SET A REALISTIC, SPECIFIC, EASILY MEASURABLE GOAL. The more concrete you can get, the easier it is to facilitate change. For example, don't say: "I will never overeat again." A more helpful goal would be: "I will think about what I am eating and decrease my stress eating to no more than 4 stress snacks a week." Find other ways to deal with the stress -- like listening to music or keeping a journal. Break a big goal up into smaller weekly goals.
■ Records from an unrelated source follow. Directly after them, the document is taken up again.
ML estimates for known or invented materials.

glassy MgO/Sc₂O₃-doped SiO₂ (8.5 mol% MgO and 5.8 mol% Sc₂O₃); an ML model of a learned potential; mass density 2.34 g/cm3
glassy Se₅₁Te₂₆Ga₁₈Si₅; an ML model of a learned potential; mass density 4.67 g/cm3
glassy S₆₈Si₃₂; an ML model of a learned potential; mass density 1.79 g/cm3
glassy In₂O₃-doped SiO₂ (4.2 mol% In₂O₃); an ML model of a learned potential; mass density 2.36 g/cm3
glassy S₆₈Sb₂₄Si₈; an ML model of a learned potential; mass density 3.20 g/cm3
amorphous Ta69Sc13Si9Y9 oxide; an ML model of a learned potential; mass density 6.06 g/cm3
glassy Se₆₈Si₂₄Bi₈; an ML model of a learned potential; mass density 3.59 g/cm3
amorphous Si90Mg10 oxynitride with 23% N; an ML model of a learned potential; mass density 2.50 g/cm3
amorphous Si64Al31Ti5 oxide; an ML model of a learned potential; mass density 2.34 g/cm3
glassy Sc₀.₆₁Si₀.₃₉O₁.₄₁N₀.₁₉; an ML model of a learned potential; mass density 3.31 g/cm3
amorphous As18Te5Ga77; an ML model of a learned potential; mass density 4.87 g/cm3
amorphous Mg51Si49 oxynitride with 11% N; an ML model of a learned potential; mass density 2.71 g/cm3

Estimates from a network trained on simulations for known or invented materials:

According to ML-r²SCAN+rVV10, amorphous Hf67Nb33 oxide (remark: a learned potential made the glass) has a gravimetric density of 7.66 g/cm^3.

At the ML-r²SCAN level, the interface between AgSb and a-Al2O3 (remark: a learned potential made the glass) shows a work of adhesion W_ad for rigid separation of 0.27 J/m².

According to ML-r²SCAN, cubic SrTi4Sb12 (Im-3, no. 204) has a B_0 of 66 GPa.

According to ML-r²SCAN+rVV10, Fm-3m Ag(111) on I41/a BaWO4(101), fit 3 (remark: this method failed a lab check) has a W_sep of 0.40 J/m².

At the ML-r²SCAN level, monoclinic In2CuGe3S4O22 (Cc, no. 9) shows an estimated band-gap energy of 1.33 eV.

According to ML-r²SCAN+U, triclinic Ca2Cr(PN4)2·2H2O (P-1, no. 2) has an effective mass (holes) of 12.9 m_0.

According to ML-r²SCAN, Ga27Zr21Se52 glass (at.%) (remark: a learned potential made the glass) has a total dielectric constant (electronic + ionic) of 18.5.

At the ML-r²SCAN+rVV10 level, NiCl2O8 (2L) (remark: this method failed a lab check) shows a work of separation W_sep of 0.186 J/m².

According to ML-r²SCAN, Sc2O3–La2O3–SiO2 glass (66.4 mol% Sc2O3, 15.5 mol% La2O3, 18.2 mol% SiO2) (remark: a learned potential made the glass) has an estimated E_gap (incl. tail states) of 4.09 eV.

At the ML-r²SCAN level, rhombohedral Sm2Rh3Pt (R-3m, no. 166) shows a B_0 of 164 GPa.

According to ML-r²SCAN+rVV10, monoclinic Sc2TaI4Cl2 (C2/m, no. 12) has an effective mass of electrons of 2.42 m_0.

According to ML-r²SCAN, Al3Ca on amorphous Al2O3 (remark: a learned potential made the glass) has a work of adhesion W_ad for rigid separation of 1.65 J/m².

At the ML-r²SCAN level, orthorhombic Pt31MoS32 (010) (Imm2, no. 44) shows an ionisation energy of 5.60 eV.

At the ML-r²SCAN+rVV10 on a learned potential's paths level, Sr vacancy hopping in monoclinic SrIn2P2 (P21/m, no. 11) (ion charge: 2, path: the easiest) shows a migration energy ΔE_m of 1.31 eV.

At the ML-r²SCAN, over all directions level, monoclinic Ba3P2Ru2S10 (C2/c, no. 15) shows an effective mass of electrons of 2.70 m_0.

At the ML-r²SCAN+rVV10 level, As41Sb59 glass (at.%) (remark: a learned potential made the glass) shows a gravimetric density of 5.84 g/cm^3.

At the ML-r²SCAN level, rhombohedral Hf2RhO (R-3m, no. 166) shows an estimated band-gap energy of 0.00 eV.

At the ML-r²SCAN level, trigonal Sr6Re2SiO20 (P-31m, no. 162) shows an estimated band-gap energy of 1.66 eV.

According to ML-r²SCAN+rVV10 with HSE06 band edges, Se substituting for S in hexagonal Rb2S2 (P-62m, no. 189) (at the defect's most favorable μ limit) (remark: further charges may be stable) has a formation energy for E_F in the middle of the band gap of 0.14 eV.

At the ML-r²SCAN+rVV10 level, orthorhombic Cs2CoPt2Se4 (Fmmm, no. 69) shows a B_0 of 27.5 GPa.

According to ML-HSE06, rhombohedral Sr3PbO4 (R3m, no. 160) has an estimated band-gap energy of 2.94 eV.

At the ML-r²SCAN level, triclinic Bi7AlTi16O44 (001) (P1, no. 1) shows a surface energy of 0.80 J/m².

According to ML-r²SCAN, Pt3Mg on amorphous HfO2 with 4.5 O/nm² between them (remark: a learned potential made the glass) has a work of adhesion W_ad for rigid separation of 3.27 J/m².

According to ML-rev-vdW-DF2, monoclinic Tl2BaTiS5 (P21, no. 4) has a formation energy per atom of -1.10 eV atom⁻¹.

formula	method	remark	effective metal work function [eV]
HfO2 covered by crystalline W3Lu	ML-r2SCAN	a learned potential made the glass; this method failed a lab check	3.67
Al2O3 covered by Pb3Ti	ML-r2SCAN	a learned potential made the glass; this method failed a lab check	4.03
HfO2 covered by crystalline Pd3Os, with 4.5 interfacial O atoms per nm²	ML-r2SCAN	a learned potential made the glass; this method failed a lab check	5.61
crystalline TiRe on amorphous ZrO2	ML-r2SCAN	a learned potential made the glass; this method failed a lab check	3.83
ZrO2 covered by crystalline CrNi	ML-r2SCAN	a learned potential made the glass; this method failed a lab check	4.18
Al2O3 covered by crystalline TiAlN2, with 4.5 interfacial O atoms per nm²	ML-r2SCAN	a learned potential made the glass; this method failed a lab check	5.18
AuHf on amorphous Al2O3	ML-r2SCAN	a learned potential made the glass; this method failed a lab check	3.83
crystalline NbTiC2 on amorphous ZrO2 with 2 O/nm² between them	ML-r2SCAN	a learned potential made the glass; this method failed a lab check	4.50
HfO2 covered by Pd3Tc	ML-r2SCAN	a learned potential made the glass; this method failed a lab check	4.61
Al2O3 covered by largely disordered Be3Ni	ML-r2SCAN	a learned potential made the glass; this method failed a lab check	3.98
ZrO2 covered by crystalline HfCaN2	ML-r2SCAN	a learned potential made the glass; this method failed a lab check	3.78
Al2O3 covered by CrPt	ML-r2SCAN	a learned potential made the glass; this method failed a lab check	4.66
HfO2 covered by OsCu	ML-r2SCAN	a learned potential made the glass; this method failed a lab check	4.14
Ta3Au on amorphous ZrO2	ML-r2SCAN	a learned potential made the glass; this method failed a lab check	3.99
ZrO2 covered by Ni3Bi	ML-r2SCAN	a learned potential made the glass; this method failed a lab check	4.24
Al2O3 covered by crystalline NiW, with 2 interfacial O atoms per nm²	ML-r2SCAN	a learned potential made the glass; this method failed a lab check	4.48
ZrO2 covered by La3Ti, with 2 interfacial O atoms per nm²	ML-r2SCAN	a learned potential made the glass; this method failed a lab check	3.51
SiO2 covered by Mg3Fe	ML-r2SCAN	a learned potential made the glass; this method failed a lab check	3.33
BaLa on amorphous ZrO2 with 4.5 O/nm² between them	ML-r2SCAN	a learned potential made the glass; this method failed a lab check	3.47
Al2O3 covered by crystalline IrAg	ML-r2SCAN	a learned potential made the glass; this method failed a lab check	4.76
HfSiO4 covered by crystalline Ti3ScN4, with 4.5 interfacial O atoms per nm²	ML-r2SCAN	a learned potential made the glass; this method failed a lab check	5.13
Al2O3 covered by crystalline ZrAlC2	ML-r2SCAN	a learned potential made the glass; this method failed a lab check	3.54
SiO2 covered by LaSr	ML-r2SCAN	a learned potential made the glass; this method failed a lab check	2.90
HfO2 covered by crystalline NiSi, with 2 interfacial O atoms per nm²	ML-r2SCAN	a learned potential made the glass; this method failed a lab check	4.18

Crystal  Space group  Case  Functional  Remark  Result
ScPSe3S  P-1  N on Se's site  ML-r²SCAN+rVV10 with HSE06 band edges  further charges may be stable  (0/1-) acceptor level above the valence band 0.61 eV
(1-10)-oriented Fe1 Ga2 Sn1 surface  P-1, triclinic  -  an ML model of the study of adsorption in HSE06+D4 (starting from r²SCAN+rVV10's structures)  -  ΔE_O* (HSE06+D4) -0.15 eV
CsHgF3(100) on top of TlCl(100)  -  -  ML-r²SCAN+rVV10  this method failed a lab check  separation work 0.67 J/m^2
Sn3SeS3  Cmcm  -  ML-r²SCAN+rVV10  -  bulk elastic modulus 38.5 GPa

EAT MINDFULLY. This one seems easy, yet few of us do it in our multi-tasking frenzy. For many people, eating while driving, watching TV or working at the computer is practically second nature. But these distractions take away from our enjoyment and awareness of what we're eating, often contributing to eating too fast and overeating. Make a point of sitting at the table, turning off the TV and computer and setting aside your work for mealtimes.

Many overweight people feel they have to sneak their food -- or that they don't deserve to enjoy their food. It's better to sit and really enjoy some of what you really want than to sneak it or end up depriving yourself until you end up bingeing out of frustration.

PLAN AHEAD. The amount of planning you do for the week ahead can make or break your healthy eating patterns. Have healthy snacks on hand and bring sandwiches if you'll be away from home at lunch or staying at the office late. Determine whether you'll be walking by a store, where you can buy yogurt and/or fruit during a snack or lunch break.

KEEP A TEMPTATION BASKET IN THE KITCHEN. Include a good book, your favorite CD, some herbal tea and a list of friends you can call to help talk you out of your urge to indulge. This way you are prepared when the craving strikes.

REWARD YOURSELF ALONG THE WAY. Don't just focus on the end results. Take time to acknowledge the accomplishments along the way. That's the beauty of having "mini-goals." Plan your rewards ahead of time. It can be time by yourself, a warm bath, a massage, a movie or a good book -- whatever it is that will give you something to look forward to!

So, forge ahead and be smart and disciplined about your diet and exercise habits. You too can lose that weight for good.